The University is conveniently placed, with Birmingham International Airport nearby and first-rate transport connections to London and the rest of the UK.
Our international pages contain a wealth of information for international students who are considering applying to study here, including:
The course regularly attracts Spanish-speaking students and we have a strong network of contacts in the Spanish-speaking world. Previous students have undertaken projects based in Spain and some of the course material is also available in Spanish. Paul Bradshaw is even learning to speak the language!
We have a growing network of contacts in Nigeria: two members of staff – Paul Bradshaw and Yemisi Akinbobola – won the prestigious CNN African Journalist of the Year award for an investigation published in Nigeria, and the pair plan to do more in the region.
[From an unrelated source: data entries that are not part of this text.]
Calculated properties

When a 5-layer stack of MoS2 in AbA CaC AbA BcB CaC stacking (atomic planes listed from the bottom, A/B/C for anions and a/b/c for cations) is calculated with r2SCAN+rVV10 (remark: not checked against measurements), the change in average atomic-site electrostatic potential from layer 1 to layer 2 (numbered from the bottom up) is 61.6 mV, the interlayer charge transfer (electrons moving from layer 1 up to layer 2) is -1.81 ×10¹² cm⁻², the change in average atomic-site electrostatic potential from layer 2 to layer 3 (numbered from the bottom up) is -55.2 mV, the interlayer charge transfer (electrons moving from layer 2 up to layer 3) is 1.79 ×10¹² cm⁻², the change in average atomic-site electrostatic potential from layer 3 to layer 4 (numbered from the bottom up) is -56.6 mV and the interlayer charge transfer (electrons moving from layer 3 up to layer 4) is 1.77 ×10¹² cm⁻².
When a 5-layer stack of WSe2 in AbA CaC BcB CaC AcA stacking (atomic planes listed from the bottom, A/B/C for anions and a/b/c for cations) is calculated with r2SCAN+rVV10 (remark: not checked against measurements), the change in average atomic-site electrostatic potential from layer 1 to layer 2 (numbered from the bottom up) is 54.5 mV, the interlayer charge transfer (electrons moving from layer 1 up to layer 2) is -1.49 ×10¹² cm⁻², the change in average atomic-site electrostatic potential from layer 2 to layer 3 (numbered from the bottom up) is 47.9 mV, the interlayer charge transfer (electrons moving from layer 2 up to layer 3) is -1.46 ×10¹² cm⁻², the change in average atomic-site electrostatic potential from layer 3 to layer 4 (numbered from the bottom up) is -47.4 mV and the interlayer charge transfer (electrons moving from layer 3 up to layer 4) is 1.46 ×10¹² cm⁻².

Calculated properties

Compound & Symmetry & Case & Theory & Remark & Result \\
\hline
Sc$_{2}$SbTe(11$\bar{2}$0) surface & R$\bar{3}$m & 6.2 Å film & HSE06 & doubtful: it includes the strain energy of another functional's geometry & surface energy 0.9 J/m² \\
Ca$_{2}$BN$_{2}$F(001) surface & Pnma & 9.9 Å film & r2SCAN+D4 & - & surface energy 1.0 J/m² \\
Fe$_{3}$As & Pm$\bar{3}$n & silicon replacing arsenic ($\mathrm{Si_{As}}$), 1 in 8 & PBEsol & - & lattice constant a 4.527 Å; mean distance from the doped site to its 12 nearest neighbours 2.494 Å; change in volume per atom -0.857 % \\
cubic Laves phase TiCr$_{2}$ & - & beryllium replacing chromium ($\mathrm{Be_{Cr}}$), 1 in 16 & r2SCAN+rVV10 & - & density of states within about 0.4 eV of the Fermi level 0.765 states/eV per atom \\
Computed values

crystal; system; functional; ε_HOMO(R = 0.2 Å) [eV]; ε_HOMO(R = 0.25 Å) [eV]; ε_HOMO(R = 0.3 Å) [eV]; ε_HOMO(R = 0.35 Å) [eV]; ε_HOMO(R = 0.4 Å) [eV]; ε_HOMO(R = 0.45 Å) [eV]
isolated neutral Al–Nb diatomic system; lowest electronic state identified; scalar-relativistic r²SCAN; -1.47; -4.38; -4.36; -4.01; -3.61; -3.03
DFT results

| formula | space group | functional | result |
|---|---|---|---|
| TlSc3(BO3)4 | R32, no. 155 | r²SCAN+rVV10 | conduction-band density of states effective mass 0.75 m_0; hole density-of-states effective mass 11.32 m_0; smallest vertical gap to the next band up among states near the conduction band edge 3.68 eV; lightest principal electron mass 0.68 m_0; effective electron mass mn* in the direction of largest mass 1.06 m_0; splitting between the spin-up and spin-down conduction band minima 0.00 eV |
| CsKAgNbS4 | C2/c | r²SCAN, without spin-orbit coupling, at 300 K | conduction-band density of states effective mass 4.45 m_0; hole density-of-states effective mass 4.80 m_0 |
| HoAlTeO6 | P312, no. 149 | r²SCAN+rVV10 | conduction-band density of states effective mass 0.52 m_0; hole density-of-states effective mass 13.49 m_0; smallest vertical gap to the next band up among states near the conduction band edge 3.35 eV; lightest principal electron mass 0.53 m_0; effective electron mass mn* in the direction of largest mass 0.57 m_0; splitting between the spin-up and spin-down conduction band minima 0.00 eV |
| Sn3(SO4)2(SeO4)4 | P-3, no. 147 | r²SCAN+rVV10 | conduction-band density of states effective mass 0.61 m_0; hole density-of-states effective mass 21.24 m_0; smallest vertical gap to the next band up among states near the conduction band edge 0.09 eV; lightest principal electron mass 0.57 m_0; effective electron mass mn* in the direction of largest mass 0.91 m_0; splitting between the spin-up and spin-down conduction band minima 0.00 eV |
| calcium bismuth oxide (Ca4Bi2O9) | P-3c1, no. 165 | r2SCAN | conduction-band density of states effective mass 0.51 m_0; hole density-of-states effective mass 7.38 m_0; smallest vertical gap to the next band up among states near the conduction band edge 0.41 eV; lightest principal electron mass 0.54 m_0; effective electron mass mn* in the direction of largest mass 0.54 m_0; splitting between the spin-up and spin-down conduction band minima 0.00 eV |
| lithium copper aluminum sulfide (Li3Cu2Al5S10) | P21, no. 4 | r2SCAN | conduction-band density of states effective mass 0.35 m_0; hole density-of-states effective mass 7.22 m_0; smallest vertical gap to the next band up among states near the conduction band edge 0.26 eV; lightest principal electron mass 0.30 m_0; effective electron mass mn* in the direction of largest mass 0.47 m_0; splitting between the spin-up and spin-down conduction band minima 0.00 eV |
| aluminum tantalate | I41md, no. 109 | r²SCAN+rVV10 | conduction-band density of states effective mass 1.58 m_0; hole density-of-states effective mass 1.77 m_0; smallest vertical gap to the next band up among states near the conduction band edge 0.59 eV; lightest principal electron mass 0.71 m_0; effective electron mass mn* in the direction of largest mass 2.43 m_0; splitting between the spin-up and spin-down conduction band minima 0.00 eV |
| BaB2Se6 | Cmce, no. 64 | r²SCAN+rVV10 | conduction-band density of states effective mass 2.23 m_0; hole density-of-states effective mass 0.73 m_0; smallest vertical gap to the next band up among states near the conduction band edge 0.13 eV; lightest principal electron mass 0.78 m_0; effective electron mass mn* in the direction of largest mass 4.28 m_0; splitting between the spin-up and spin-down conduction band minima 0.00 eV |
| Ba4Hf3O9F2 | P4/nmm, no. 129 | r²SCAN+rVV10 | conduction-band density of states effective mass 2.84 m_0; hole density-of-states effective mass 2.19 m_0; smallest vertical gap to the next band up among states near the conduction band edge 0.02 eV; lightest principal electron mass 1.35 m_0; splitting between the spin-up and spin-down conduction band minima 0.00 eV; CB to CB+1 separation ΔE at the CBM k-point 0.12 eV |
| zinc beryllium sulfide (ZnBeS2) | Pmn21, no. 31 | r²SCAN, without spin-orbit coupling, at 300 K | conduction-band density of states effective mass 0.45 m_0; hole density-of-states effective mass 2.03 m_0 |
| La3AgSiSe7 | P63 | r²SCAN+rVV10, without spin-orbit coupling, at 300 K | conduction-band density of states effective mass 1.56 m_0; hole density-of-states effective mass 2.22 m_0 |
| CsGaSe2-mC16 | - | r²SCAN+rVV10, without spin-orbit coupling, at 300 K | conduction-band density of states effective mass 1.41 m_0; hole density-of-states effective mass 2.93 m_0 |
| TlGaF6 | R-3 | r²SCAN+rVV10 | conduction-band density of states effective mass 0.56 m_0; hole density-of-states effective mass 10.46 m_0; lightest principal electron mass 0.53 m_0; effective electron mass mn* in the direction of largest mass 0.60 m_0; splitting between the spin-up and spin-down conduction band minima 0.00 eV; smallest separation ΔE_min to the next band for near-edge hole states 0.04 eV |
| zinc selenate | Pnma, no. 62 | r²SCAN+rVV10 | conduction-band density of states effective mass 0.43 m_0; hole density-of-states effective mass 5.06 m_0; smallest vertical gap to the next band up among states near the conduction band edge 1.67 eV; lightest principal electron mass 0.38 m_0; effective electron mass mn* in the direction of largest mass 0.50 m_0; splitting between the spin-up and spin-down conduction band minima 0.00 eV |
| silver bismuth ruthenium fluoride (Ag20Bi3RuF32) | I-4, no. 82 | r²SCAN, without spin-orbit coupling, at 300 K | conduction-band density of states effective mass 13.57 m_0; hole density-of-states effective mass 21.24 m_0 |
| Li2AlBS4 | I-4, no. 82 | a calculation of effective masses (r²SCAN on HSE06's structure, without spin-orbit coupling) | conduction-band density of states effective mass 0.44 m_0; hole density-of-states effective mass 1.27 m_0; average hole effective mass 1.14 m_0; smallest vertical gap to the next band up among states near the conduction band edge 1.72 eV; lightest principal electron mass 0.40 m_0; effective electron mass mn* in the direction of largest mass 0.47 m_0 |
| AgAl3AsPS2 | Pmc21 | r²SCAN, without spin-orbit coupling, at 300 K | conduction-band density of states effective mass 1.20 m_0; hole density-of-states effective mass 1.78 m_0 |
| ordered Mg0.8Zn0.2S | P21, no. 4 | r2SCAN | conduction-band density of states effective mass 0.27 m_0; hole density-of-states effective mass 1.93 m_0; smallest vertical gap to the next band up among states near the conduction band edge 0.96 eV; lightest principal electron mass 0.27 m_0; effective electron mass mn* in the direction of largest mass 0.28 m_0; splitting between the spin-up and spin-down conduction band minima 0.00 eV |
| MgAlSbTe | Pmn21 | r²SCAN+rVV10, at 300 K | conduction-band density of states effective mass 0.63 m_0; hole density-of-states effective mass 1.32 m_0 |
| lithium copper aluminum sulfide (LiCuAl2S4) | P21, no. 4 | r2SCAN | conduction-band density of states effective mass 0.37 m_0; hole density-of-states effective mass 2.43 m_0; smallest vertical gap to the next band up among states near the conduction band edge 0.13 eV; lightest principal electron mass 0.33 m_0; effective electron mass mn* in the direction of largest mass 0.43 m_0; splitting between the spin-up and spin-down conduction band minima 0.00 eV |
| magnesium beryllium sulfide (Mg3BeS4) | Pmn21, no. 31 | a calculation of effective masses (r²SCAN on HSE06's structure, without spin-orbit coupling) | conduction-band density of states effective mass 0.30 m_0; hole density-of-states effective mass 1.88 m_0; average hole effective mass 1.45 m_0; smallest vertical gap to the next band up among states near the conduction band edge 0.57 eV; lightest principal electron mass 0.29 m_0; effective electron mass mn* in the direction of largest mass 0.33 m_0 |
| strontium samarium gallium oxide (SrSmGaO4) | Pna21, no. 33 | r2SCAN | conduction-band density of states effective mass 0.46 m_0; hole density-of-states effective mass 6.18 m_0; average effective mass of holes with the r²SCAN functional 2.14 m_0; smallest vertical gap to the next band up among states near the conduction band edge 0.22 eV; lightest principal electron mass 0.38 m_0; effective electron mass mn* in the direction of largest mass 0.70 m_0 |
| zinc beryllium sulfide (ZnBe2S3) | Cmc21, no. 36 | r2SCAN | conduction-band density of states effective mass 1.11 m_0; hole density-of-states effective mass 1.53 m_0; smallest vertical gap to the next band up among states near the conduction band edge 0.63 eV; lightest principal electron mass 0.38 m_0; effective electron mass mn* in the direction of largest mass 1.06 m_0; splitting between the spin-up and spin-down conduction band minima 0.00 eV |
| beryllium gallium selenide (BeGa2Se4) | I-4, no. 82 | r²SCAN+rVV10, without spin-orbit coupling, at 300 K | conduction-band density of states effective mass 0.30 m_0; hole density-of-states effective mass 1.85 m_0 |
| Zn2SiO4 | I-42d | r²SCAN+rVV10 | conduction-band density of states effective mass 0.35 m_0; hole density-of-states effective mass 15.07 m_0; smallest vertical gap to the next band up among states near the conduction band edge 3.81 eV; lightest principal electron mass 0.35 m_0; effective electron mass mn* in the direction of largest mass 0.38 m_0; splitting between the spin-up and spin-down conduction band minima 0.00 eV |
| InAlTeO6 | P-31c, no. 163 | r²SCAN+rVV10 | conduction-band density of states effective mass 0.31 m_0; hole density-of-states effective mass 22.58 m_0; smallest vertical gap to the next band up among states near the conduction band edge 1.71 eV; lightest principal electron mass 0.30 m_0; effective electron mass mn* in the direction of largest mass 0.33 m_0; splitting between the spin-up and spin-down conduction band minima 0.00 eV |
| NaTlBi2Ti2O8 | P21 | r²SCAN+rVV10 | conduction-band density of states effective mass 3.12 m_0; hole density-of-states effective mass 1.79 m_0; smallest vertical gap to the next band up among states near the conduction band edge 0.00 eV; lightest principal electron mass 0.85 m_0; splitting between the spin-up and spin-down conduction band minima 0.00 eV; CB to CB+1 separation ΔE at the CBM k-point 0.00 eV |
| cesium gold iodide (Cs4AuI3) | Im-3m, no. 229 | r²SCAN+rVV10 | conduction-band density of states effective mass 1.49 m_0; hole density-of-states effective mass 2.78 m_0; smallest vertical gap to the next band up among states near the conduction band edge 0.90 eV; lightest principal electron mass 0.43 m_0; effective electron mass mn* in the direction of largest mass 0.43 m_0; splitting between the spin-up and spin-down conduction band minima 0.00 eV |
| LiAlSi2N4 | Pc, no. 7 | a calculation of effective masses (r²SCAN on HSE06's structure, without spin-orbit coupling) | conduction-band density of states effective mass 0.42 m_0; hole density-of-states effective mass 1.92 m_0; average hole effective mass 1.64 m_0; smallest vertical gap to the next band up among states near the conduction band edge 0.65 eV; lightest principal electron mass 0.38 m_0; effective electron mass mn* in the direction of largest mass 0.48 m_0 |
| GeAs2O7 | P21/c | r²SCAN+rVV10 | conduction-band density of states effective mass 0.48 m_0; hole density-of-states effective mass 11.19 m_0; smallest vertical gap to the next band up among states near the conduction band edge 0.96 eV; lightest principal electron mass 0.43 m_0; effective electron mass mn* in the direction of largest mass 0.53 m_0; splitting between the spin-up and spin-down conduction band minima 0.00 eV |
| Cs2Ge2Se5 | I-42m, no. 121 | r²SCAN+rVV10, without spin-orbit coupling, at 300 K | conduction-band density of states effective mass 0.84 m_0; hole density-of-states effective mass 1.49 m_0 |
| calcium tin fluoride (CaSnF6) | P-31c, no. 163 | r2SCAN | conduction-band density of states effective mass 0.76 m_0; hole density-of-states effective mass 34.62 m_0; smallest vertical gap to the next band up among states near the conduction band edge 0.72 eV; lightest principal electron mass 0.76 m_0; effective electron mass mn* in the direction of largest mass 0.79 m_0; splitting between the spin-up and spin-down conduction band minima 0.00 eV |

Canadian students have done particularly well on the course. Undertaking projects in Canada as part of their studies enabled them to build their reputation in that jobs market. One now teaches journalism in Canada.
International students who have a serious interest in studying with us but who perhaps cannot meet the direct entry requirements, academic or English, or who have been out of education for some time, can enter Birmingham City University International College (BCUIC) and begin their degree studies.
BCUIC is part of the global Navitas Group, an internationally recognised education provider, and the partnership allows students to access the University’s facilities and services and move seamlessly through to achieving a Bachelor’s degree from Birmingham City University.
When you join Birmingham City University, the first thing you will notice is the high standard of our campuses. With an investment of £260 million across our buildings and facilities, we are committed to giving you the very best learning environment to help shape your experience.
Birmingham School of Media is recognised as a key centre of excellence in interactive media training, television production and education by Creative SkillSet, the UK Sector Skills Council for the audio visual industries.
You will learn in our state-of-the-art facilities - including the £62m fully-digital Media Centre - located on the City Centre Campus. You will enjoy access to extensive studio and workshop space including four TV studios, six radio studios and broadcast-standard edit suites, as well as cutting-edge equipment and software.
Facilities include the largest TV floor of any university in the UK, a ‘green screen’ and the MILO motion control camera - we are one of just two universities in Europe to offer MILO technology.
Our four broadcast-standard edit suites are based on the industry-standard Avid editing system, used in almost all films and the majority of UK television. Two of the suites are specialised for Audio Finishing and Colour Grading. Our six digital radio studios are all linked an equipped with the best news and production software.
You will have access to our full broadcast-standard dubbing suites, which are based on a multi-layered ProTools desk and can dub both film and TV with up to 120 simultaneous sound sources. We also have an ADR (Additional Dialogue Recording) booth and the ability to record Foley (additional live sound).
The Parkside Building has been designed to maximise light and encourage collaboration between artists and students. It is the perfect setting for the workshops and teaching spaces of our design courses, as well as the state-of-the-art media centre for the advanced teaching facilities of Birmingham School of Media.
All this ensures that The Parkside Building offers a first class learning environment and a true central location for students in Birmingham City Centre.
Bob has more than four decades of journalistic experience, including 18 years as a reporter, producer and editor with the BBC. He has worked in regional newspapers, for online news sites and for magazines. Alongside his role at the University, where he teaches broadcast journalism and media law to postgraduate students, he edits two magazines - one of which he also owns and publishes. This work forms the basis of his current PhD by practice research.